The Courtyard Guesthouse in Bunratty is a wonderful, centrally located property – only a few mintues stroll from Bunratty Castle, the famous Durty Nellys Pub and of course the village’s wealth of stores, stocking Irish products & souvenirs of all descriptions. This highly rated guesthouse has 11 ensuite guestrooms, provides complimentary wi-fi, and private off-street parking. The beautiful, tranquil reading room and breakfast room overlook Bunratty Village and are available for guests to use and enjoy while staying at the guesthouse. Bunratty’s well known seafood restaurant, Gallaghers, is literally right outside the back door of the Courtyard.
All 11 guestrooms at The Courtyard are spacious and equipped with everyhting you need for an enjoyable stay in Bunratty.
All Guestrooms Feature:
- Wi-Fi Internet Access
- Power Showers
- Tea/ Coffee Making Facilities Available on Request
The Courtyard provides a sumptuous Full Irish Breakfast each morning.
A ‘Full Irish Breakfast’ typically consists of bacon (rashers!), sausages, black & white pudding, eggs, toast, tea or coffee.
A selection of cereals, fruit & juices are also available to those who may not wish to start their day with too much salty meat!
On The Map: Bunratty is located in the west of Ireland in County Clare. The main N18/M18 road connecting the cities of Limerick (to the south) & Ennis (to the north) passes right by the village. Shannon Airport is only 15 minutes to the west, also accessed via the N18/M18.
In Bunratty Village, one can enjoy the medieval grandeur that awaits in Bunratty Castle and its lively Folk Park. The castle, overlooking the River Shannon, is in excellent condition and well worth a visit. It is one of the finest surviving examples of an Irish tower house, and it’s current peaceful and picturesque state belies its bloody and violent history. The strategic location of the castle on the river Shannon ensured it was the focal point of many battles, and it has it has been destroyed and re-built on at least eight occasions. The Folk Park adjoins the castle and vividly portrays what everyday life was like in rural Ireland about 100 years ago.
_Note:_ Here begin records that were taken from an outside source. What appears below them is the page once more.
Ag4HgP12 in P2_1/c was studied in r2SCAN meta-GGA, where its calculated band gap equals 0.91 eV.

ZrMo6S8 in P-1 was studied in r2SCAN meta-GGA, where its bulk modulus equals 67 GPa.

Ba2HgF6 in P-3m1 was studied in r2SCAN0, where its formation energy equals -3.36 eV/atom.

As measured, LiBr (rock salt, Fm-3m) has a band gap of 7.6 eV (mostly low-temperature values). Within r2SCAN meta-GGA, LiBr in P6_3/mmc is found to have a calculated band gap of 5.84 eV.

SrGaO3 in Pm-3m was studied in r2SCAN, quasi-harmonic to first order, where its mean linear thermal expansion at 300 K by r2SCAN equals 12.4 10⁻⁶/K, its mean linear thermal expansion from 300 to 1000 K by r2SCAN equals 13.9 10⁻⁶/K, its mean Grüneisen parameter at 300 K by r2SCAN equals 1.82 and its thermal pressure coefficient at 300 K by r2SCAN equals 5.48 MPa/K.

NaSbO2 in C2/c was studied in r2SCAN meta-GGA, where its net magnetic moment equals 0.00 μB/atom.

Ge4Se3S in R3m (temperature: 300) was studied in Boltzmann equation in r2SCAN+rVV10, where its mean lattice thermal conductivity at 300 K by the Boltzmann equation in r2SCAN equals 4.63 W/(m K), its lattice thermal conductivity in its worst direction at 300 K by the Boltzmann equation in r2SCAN equals 0.58 W/(m K), its ratio of the best direction's lattice thermal conductivity to the worst's at 300 K by the Boltzmann equation in r2SCAN equals 11.56, its mean width of the phonons, as a share of their frequency, at 300 K by the Boltzmann equation in r2SCAN equals 2.02 % and its share of the lattice thermal conductivity that is tunnelling between modes at 300 K by the Boltzmann equation in r2SCAN equals 2.69 %.

double perovskite Sr2VMoO6 was studied in r2SCAN meta-GGA, where its volume equals 12.0 Å³/atom.

Mn5Fe2H12 in R3 (double counting: fixed, bands: r2scan, kelvin: 600) was studied in r2SCAN+DMFT at 600 K with a fixed double counting, paramagnetic, with an assumed rate for phonons, where its resistivity at 600 K by DMFT equals 648 μΩ cm and its paramagnet's Seebeck coefficient at 600 K by DMFT equals -78 μV/K.

Within Boltzmann equation in PET-OMAD, on a structure that the potential relaxed and DFT didn't, MgAl2Te4 in P-3m1 (temperature: 300) is found to have a mean lattice thermal conductivity at 300 K by the Boltzmann equation in a learned potential of 4.10 W/(m K), a lattice thermal conductivity in its best direction at 300 K by the Boltzmann equation in a learned potential of 5.87 W/(m K), a lattice thermal conductivity in its worst direction at 300 K by the Boltzmann equation in a learned potential of 0.57 W/(m K), a ratio of the best direction's lattice thermal conductivity to the worst's at 300 K by the Boltzmann equation in a learned potential of 10.26, a mean lattice thermal conductivity with one isotope of each element at 300 K by the Boltzmann equation in a learned potential of 4.22 W/(m K) and a mean width of the phonons, as a share of their frequency, at 300 K by the Boltzmann equation in a learned potential of 1.71 %.

SnGeSe2 in R3m was studied in r2SCAN+rVV10, where its bulk modulus equals 38 GPa.

Within r2SCAN meta-GGA, Be3SiAs2Se2 in P-4m2 is found to have a lattice thermal conductivity in its best direction at 300 K by the Boltzmann equation in r2SCAN of 90.18 W/(m K).

Within r2SCAN meta-GGA, Hf2SeS2 in P3m1 is found to have a width of the hyperbolic range of photon energy of 1.08 eV, a chroma C* of 15, a lightness L* of 70, a redness a* of -10, a yellowness b* of 11 and a least plasma energy over polarisations of 1.23 eV.

Rb4ZnGa12Sb4P6 in I-43m (temperature: 600, bands: hse06, carriers: electrons, doping: 19) was studied in AMSET without the carriers' screening of phonons (r2SCAN's bands fitted to HSE06's, with spin-orbit coupling), where its mobility of electrons at 600 K by AMSET equals 133 cm²/(V s), its mobility of electrons at 600 K by AMSET along the second-best axis equals 133 cm²/(V s), its share of polar phonons in the pure crystal's scattering of electrons at 600 K equals 96 %, its rate at which polar phonons scatter electrons in the pure crystal at 600 K equals 45.3 per ps, its mobility with 10¹⁹ electrons per cm³ at 600 K by AMSET equals 109 cm²/(V s) and its conductivity with 10¹⁹ electrons per cm³ at 600 K by AMSET equals 174 S/cm.

Li2Ge3B12(301) in P4_2/mmc was studied in r2SCAN meta-GGA, where its surface energy equals 1.49 J/m2.

Sc4NbV3Ir8Sb8 in P-4 was studied in Meep, on r2SCAN with the gap of HSE06, where its wire-grid extinction ratio at 365 nm equals 63.5 dB.

Cs4Te3S3 in P1 was studied in DD-RSH-CAM with spin-orbit coupling, where its calculated band gap equals 2.28 eV.

Ba3Sn2O5S2 in I4/mmm was studied in r2SCAN+rVV10, where its bulk modulus equals 90 GPa.

Within r2SCAN meta-GGA, CuAlSi2As4 in P-42c is found to have a net magnetic moment of 0.00 μB/atom.

Within r2SCAN+rVV10, InAl4P5(110) in I-4 is found to have a surface energy of 1.38 J/m2.

Cs4Ag2Te3 in Pm was studied in HSE06 hybrid DFT, where its calculated band gap equals 1.05 eV.

Within r2SCAN meta-GGA, CeTiN2 in C2/m is found to have a formation energy of -1.78 eV/atom.

Within HSE06, on the structure from r2SCAN, Li2TiS3 in P-1 is found to have an electronic permittivity in HSE06 of 7.77.

W5Si9P in I4mm (spin-orbit: if heavy) was studied in the Boltzmann equation for a metal (on r2SCAN's electron-phonon coupling, with PBEsol's spin-orbit correction), where its phonon-limited resistivity at 300 K equals 29.85 μΩ cm, its phonon-limited resistivity at 300 K along the best direction in r2SCAN, with any correction for spin-orbit coupling equals 25.51 μΩ cm, its ratio of the highest to the lowest resistivity by direction in r2SCAN, with any correction for spin-orbit coupling equals 1.77, its mean free path of electrons at 300 K in r2SCAN, with any correction for spin-orbit coupling equals 18.1 nm, its Drude lifetime of the electrons at 300 K in r2SCAN, with any correction for spin-orbit coupling equals 21.5 fs and its resistivity at 300 K of a square wire 8 nm wide in r2SCAN, with any correction for spin-orbit coupling equals 55.6 μΩ cm.

TlCuVO4 in Pna21 was studied in r2SCAN+U, where its shear modulus equals 13 GPa and its Young's modulus equals 33 GPa.

Cs3MgTiBr9 in P6_322 was studied in DD-r2SCANH with spin-orbit coupling, where its excess of the least direct gap over the band gap by DD-r2SCANH equals 0.02 eV.

Within r2SCAN meta-GGA, Hf4Te3Se5 in Pm is found to have a volume of 29.1 Å³/atom.

ScAg8As in Cmcm was studied in r2SCAN meta-GGA, where its net magnetic moment equals 0.00 μB/atom.

Measurements on TiO2 (phase not stated) find a refractive index of 2.584 (single crystal). Measurements on TiO2 (rutile, P42/mnm) find a size of the birefringence of 0.287 (at 589 nm). Within HSE06, of the electrons alone, at long wavelengths, baddeleyite-type TiO2 is found to have a birefringence of 0.100 and a refractive index of 2.461.

Within r2SCAN meta-GGA, ScAg7As in P4/nmm is found to have a shear modulus of 32 GPa and a Young's modulus of 87 GPa.

Within r2SCAN meta-GGA, Sm5Ir3 in P4/ncc is found to have a shear modulus of 25 GPa and a Young's modulus of 69 GPa.

ScVCoB6 in Pbam was studied in r2SCAN meta-GGA, where its shear modulus equals 213 GPa and its Young's modulus equals 501 GPa.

It contains reconstructed farmhouses, cottages and shops, replete with authentic furnishings. The Park is a living museum: animals are tended, bread is baked, milk is churned, walls are whitewashed and roofs are thatched. You may visit an Irish farmhouse, watch the blacksmith fit a horseshoe, or attend a weaving demonstration. The village also reflects the fundamental changes that led to increased mobility in Irish society. Once you’ve explored the Castle & Folk Park, be sure to sample a relaxing cup of tea and freshly baked scones in one of the quaint thatched cottage cafes. The famous Durty Nelly’s pub is in the heart of town, adjacent to the castle.